When AAAS Fellow Susan Levine conducted a study of conversations between parents and children, she expected to learn more about the effect of parent-talk on children's language development. Instead, she discovered something that intrigued her even more and changed the course of her research career: the ways parents and kids talked (or didn't talk) about mathematics.
Since then, Levine has expanded the scope of her research to address fundamental questions about how preschool children develop knowledge of mathematics, including spatial knowledge. Her work, which emerges from an interest in the malleability of the brain early in life, demonstrates how parents and other caregivers can enhance the mathematical learning in young children.
"I began to closely examine the [conversation] videos," said Levine, a professor of psychology at the University of Chicago. She noticed that some parents were counting, pointing out the shapes of objects, and making other references to mathematics. "And I also noticed there was great variation among families in the amount and quality of math talk," she said.
"Before we did the study, we had no idea how much math children are exposed to in the home. And we had no idea about the differences among families. If parents don't like math, or feel anxious about it, they are probably not going to talk much about math to their children," she explained.
Levine's math studies are part of a collaborative, longitudinal study with fellow University of Chicago psychology professor Susan Goldin-Meadow that involves 40 children with perinatal brain injury and 60 typically developing children, beginning when children were 14 months of age. They are focused on identifying the particular aspects of early language input that predict children's language development as well as higher-order thinking skills, which are critical to their school achievement.
Extrapolating from the tapes, Levine has pulled out all of the number words and spatial terms that were said by parents and children. "We determined that that parents varied enormously in their number-talk—some parents used about 93,000 number words a year with their young children, whereas others used as few as 1,500," she said.
Her research showed that the number of math words children heard correlated with their math knowledge as they grew up, and related to their preparedness in kindergarten—one predictor of their later math success. Similarly, Levine and her research team showed that learning to use a wide range of spatial words (such as tall, short, curved, straight, circle, rectangle) can predict children's later spatial thinking, which in turn is important to success in STEM disciplines.

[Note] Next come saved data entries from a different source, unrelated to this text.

As 16.542 13.334 15.271
Sc 6.783 13.1 15.508
As 13.658 6.747 15.585
Ge 7.075 10.379 15.672
As 9.572 13.932 15.672
Ge 4.964 3.304 15.793
Sc 8.25 3.378 15.799
Sc 4.44 10.611 15.827
Sc 13.428 3.879 16.145
Sc 9.612 11.151 16.175
Ge 12.855 11.191 16.186
As 8.262 0.588 16.302
Ge 10.786 4.195 16.416
As 4.232 7.733 16.43
Sc 11.035 1.458 16.532
As 1.299 1.183 16.709
As 10.25 8.408 16.784
Sc 14.767 9.332 16.957
Sc 5.773 5.368 17.222
Sc 6.98 8.217 17.192
Sc 14.659 12.799 17.307
Sc 9.026 5.99 17.483
Sc 11.53 13.218 17.569
Sc 5.797 1.59 17.651
Sc 4.754 13.58 17.76
Sc 3.101 3.308 17.922
Sc 2.285 6.169 17.931
Sc 12.111 6.683 17.98
Sc 8.085 14.056 18.128
Sc 6.808 11.239 18.334
Sc 12.046 10.068 18.443
As 16.55 11.09 18.464
As 7.729 3.746 18.623
As 13.573 4.259 18.89
As 9.629 11.753 18.933
Sc 8.474 1.037 19.047
Sc 10.823 3.829 19.09
Ge 11.134 1.163 19.221
Sc 4.179 8.331 19.154
Ge 14.067 8.167 19.297
Sc 9.328 8.934 19.373
Sc 0.819 1.588 19.454
As 4.424 5.571 19.606
Ge 3.772 1.509 19.792
Sc 7.175 6.353 19.851
Ge 6.679 9.016 19.922
As 13.2 12.855 19.858
As 10.115 6.353 20.023
As 5.99 13.345 20.139
Sc 5.614 3.315 20.22
Sc 16.029 13.304 20.281
Sc 10.644 14.253 20.268
Sc 14.617 10.508 20.367
Sc 5.011 10.956 20.85
Sc 11.961 8.184 20.938
Sc 11.261 11.247 21.094

A (301) slab (32 As, 16 Ge and 80 Sc atoms, net moment 36.9 μB), relaxed in r2SCAN+rVV10:
128
Lattice="8.184 0 0 0 24.2187 0 0 0 27.7545" pbc="T T F"
Sc 6.138 7.211 7.62
Sc 2.046 19.451 7.617
Sc 2.046 0.73 7.817
Sc 2.046 13.891 7.906
Sc 4.541 17.535 7.959
Sc 7.735 17.535 7.959
Ge 2.046 16.618 8.277
Sc 6.138 10.376 8.373
Ge 6.138 4.697 8.657
Ge 2.046 3.412 8.833
Sc 2.046 10.272 8.848
As 0.101 12.266 8.759
As 3.991 12.266 8.759
As 4.125 8.418 8.963
As 8.151 8.418 8.963
Sc 4.524 2.482 9.231
Sc 7.752 2.482 9.231
Sc 0.38 5.64 9.266
Sc 3.712 5.64 9.266
As 0.051 23.837 9.263
As 4.041 23.837 9.263
Ge 6.138 15.806 9.381
As 4.098 19.854 9.389
As 8.178 19.854 9.389
Sc 6.138 21.743 9.611
Sc 2.046 21.878 9.737
Sc 6.138 13.202 10.25
Sc 0.462 15.381 10.285
Sc 3.63 15.381 10.285
Sc 2.046 18.305 10.592
Sc 2.046 1.064 10.653
Sc 6.138 7.567 10.7
Sc 6.138 18.194 10.665
Sc 6.138 0.547 10.775
Sc 2.046 12.765 10.789
Sc 2.046 7.698 10.862
Sc 4.555 10.601 10.99
Sc 7.721 10.601 10.99
Sc 6.138 4.105 11.455
Sc 2.046 4.015 11.715
Ge 2.046 10.173 11.782
As 0.055 6.021 12.032
As 4.037 6.021 12.032
As 4.173 2.074 12.158
As 8.103 2.074 12.158
Sc 4.492 20.234 12.2
Sc 7.784 20.234 12.2
Ge 6.138 22.42 12.228
As 4.186 13.396 12.44
As 8.09 13.396 12.44
As 0.082 17.355 12.444
As 4.01 17.355 12.444
Ge 2.046 21.241 12.35
Sc 0.402 23.417 12.409
Sc 3.69 23.417 12.409
Sc 6.138 15.379 12.733
Ge 6.138 9.262 12.784
Sc 2.046 15.369 12.966
Sc 0.44 8.86 13.608
Sc 3.652 8.86 13.608
Sc 6.138 11.728 13.734
Sc 6.138 6.686 13.769
Sc 2.046 11.912 13.829
Sc 2.046 18.843 13.788
Sc 6.138 1.05 13.925
Sc 2.046 1.234 14.021
Sc 2.046 6.276 13.985
Sc 6.138 18.337 13.966
Sc 4.532 4.102 14.147
Sc 7.744 4.102 14.147
Sc 6.138 21.811 14.789
Ge 2.046 3.7 14.97
Sc 2.046 21.801 15.022
Sc 4.494 13.764 15.346
Sc 7.782 13.764 15.346
As 4.174 19.825 15.311
As 8.102 19.825 15.311
As 0.094 23.784 15.315
As 3.998 23.784 15.315
Ge 6.138 15.939 15.405
Ge 2.046 14.76 15.527
As 0.081 10.888 15.597
As 4.011 10.888 15.597
Sc 0.4 16.946 15.554
Sc 3.692 16.946 15.554
As 4.147 6.941 15.722
As 8.129 6.941 15.722
Ge 6.138 2.789 15.973
Sc 6.138 8.947 16.039
Sc 2.046 8.856 16.3
Sc 0.463 2.361 16.765
Sc 3.629 2.361 16.765
Sc 6.138 5.264 16.892
Sc 6.138 0.197 16.965
Sc 2.046 12.414 16.98
Sc 2.046 5.394 17.054
Sc 6.138 11.898 17.102
Sc 2.046 18.986 17.089
Sc 6.138 18.875 17.163
Sc 4.554 21.799 17.47
Sc 7.722 21.799 17.47
Sc 2.046 23.978 17.505
Sc 6.138 15.303 18.018
Sc 2.046 15.438 18.143
As 0.006 17.327 18.365
As 4.086 17.327 18.365
Ge 2.046 21.375 18.374
Sc 4.472 7.321 18.489
Sc 7.804 7.321 18.489
Sc 0.432 10.479 18.524
Sc 3.66 10.479 18.524
As 4.143 13.343 18.492
As 8.133 13.343 18.492
As 0.033 4.543 18.792
As 4.059 4.543 18.792
Sc 6.138 2.69 18.906
Ge 6.138 9.549 18.921
As 4.193 0.696 18.995
As 8.083 0.696 18.995
Ge 2.046 8.265 19.097
Sc 2.046 2.585 19.382
Ge 6.138 20.563 19.477
Sc 0.449 19.645 19.796
Sc 3.643 19.645 19.796
Sc 6.138 23.289 19.849
Sc 6.138 12.232 19.937
Sc 2.046 5.751 20.135
Sc 6.138 17.73 20.138

A (101) slab (16 As, 8 Ge and 40 Sc atoms, net moment 14.4 μB), relaxed in r2SCAN+rVV10 with the first 24 atoms held:
64
Lattice="8.184 0 0 0 12.9611 0 0 0 26.873" pbc="T T F"
Ge 6.138 4.985 11.463
Sc 6.138 8.253 11.537
Sc 2.046 8.476 11.536
Sc 6.138 0.448 12.159
Sc 2.046 0.672 12.158
Ge 2.046 3.94 12.232
Ge 6.138 10.784 12.477
Sc 4.52 3.051 12.553
Sc 7.756 3.051 12.553
Sc 0.428 10.821 13.421
Sc 3.664 10.821 13.421
As 0.078 7.63 13.452
As 4.014 7.63 13.452
Sc 6.138 5.681 14.015
As 0.078 0.662 14.177
As 4.014 0.662 14.177
Sc 2.046 5.764 14.222
Sc 6.138 9.012 14.626
Sc 2.046 2.617 14.683
Sc 6.138 2.27 15.014
Sc 2.046 8.837 15.072
As 4.17 4.225 15.52
As 8.106 4.225 15.52
Sc 6.138 12.085 15.475
As 0.019 11.459 7.615
As 4.073 11.459 7.615
Sc 6.138 9.704 8.13
Sc 2.046 9.835 8.389
Sc 6.138 0.026 8.513
As 0.059 4.697 8.49
As 4.033 4.697 8.49
Sc 2.046 6.521 8.53
Sc 6.138 6.341 8.792
Sc 2.046 12.876 8.838
Sc 6.138 3.218 9.503
Sc 2.046 3.227 9.605
As 4.144 8.251 9.579
As 8.132 8.251 9.579
As 4.185 1.223 10.255
As 8.09 1.223 10.255
Sc 4.517 11.123 10.319
Sc 7.758 11.123 10.319
Sc 0.407 5.869 11.101
Sc 3.685 5.869 11.101
Ge 2.046 11.115 11.203
Sc 2.046 12.2 15.709
As 4.161 10.251 16.204
As 8.115 10.251 16.204
Sc 4.538 6.962 16.354
Sc 7.738 6.962 16.354
Sc 0.464 1.767 17.111
Sc 3.628 1.767 17.111
Sc 2.046 4.522 17.32
Ge 2.046 7.182 17.355
Sc 6.138 4.125 17.514
Ge 6.138 1.028 17.666
Sc 6.138 9.261 17.944
Sc 2.046 9.817 18.095
Ge 2.046 12.817 18.401
Sc 4.51 11.875 18.468
Sc 7.766 11.875 18.468
Ge 6.138 6.627 18.639
Sc 0.382 7.43 19.486
Sc 3.71 7.43 19.486

A (010) slab (16 As, 8 Ge and 40 Sc atoms, net moment 17.4 μB), relaxed in r2SCAN+rVV10:
64
Lattice="7.2332 0 0 0 10.755 0 0 0 31.1116" pbc="T T F"
As 2.893 3.505 7.607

"The results of these studies are correlational. Because of this, we are following up on them by conducting experiments to test whether there is a causal connection between early exposure to math talk and later math knowledge," she said.
Her drive to improve learning for children has prompted her to work with a group of scholars from around the country who are developing a research project aimed at identifying ways to increase the math exposure that parents and early childcare educators provide to young children. "In another project, I am working on a formative assessment that preschool teachers can use to guide the math instruction they provide to children in their classes," said Levine, who also consults on preschool curriculum.
In addition to Levine's work on the role of early math talk on children's math development, she and colleagues are studying the emotional side of math, examining how factors such as math anxiety can impact children's math achievement. They are also studying how the negative feelings that parents and teachers often hold about mathematics relate to the math learning and attitudes of children.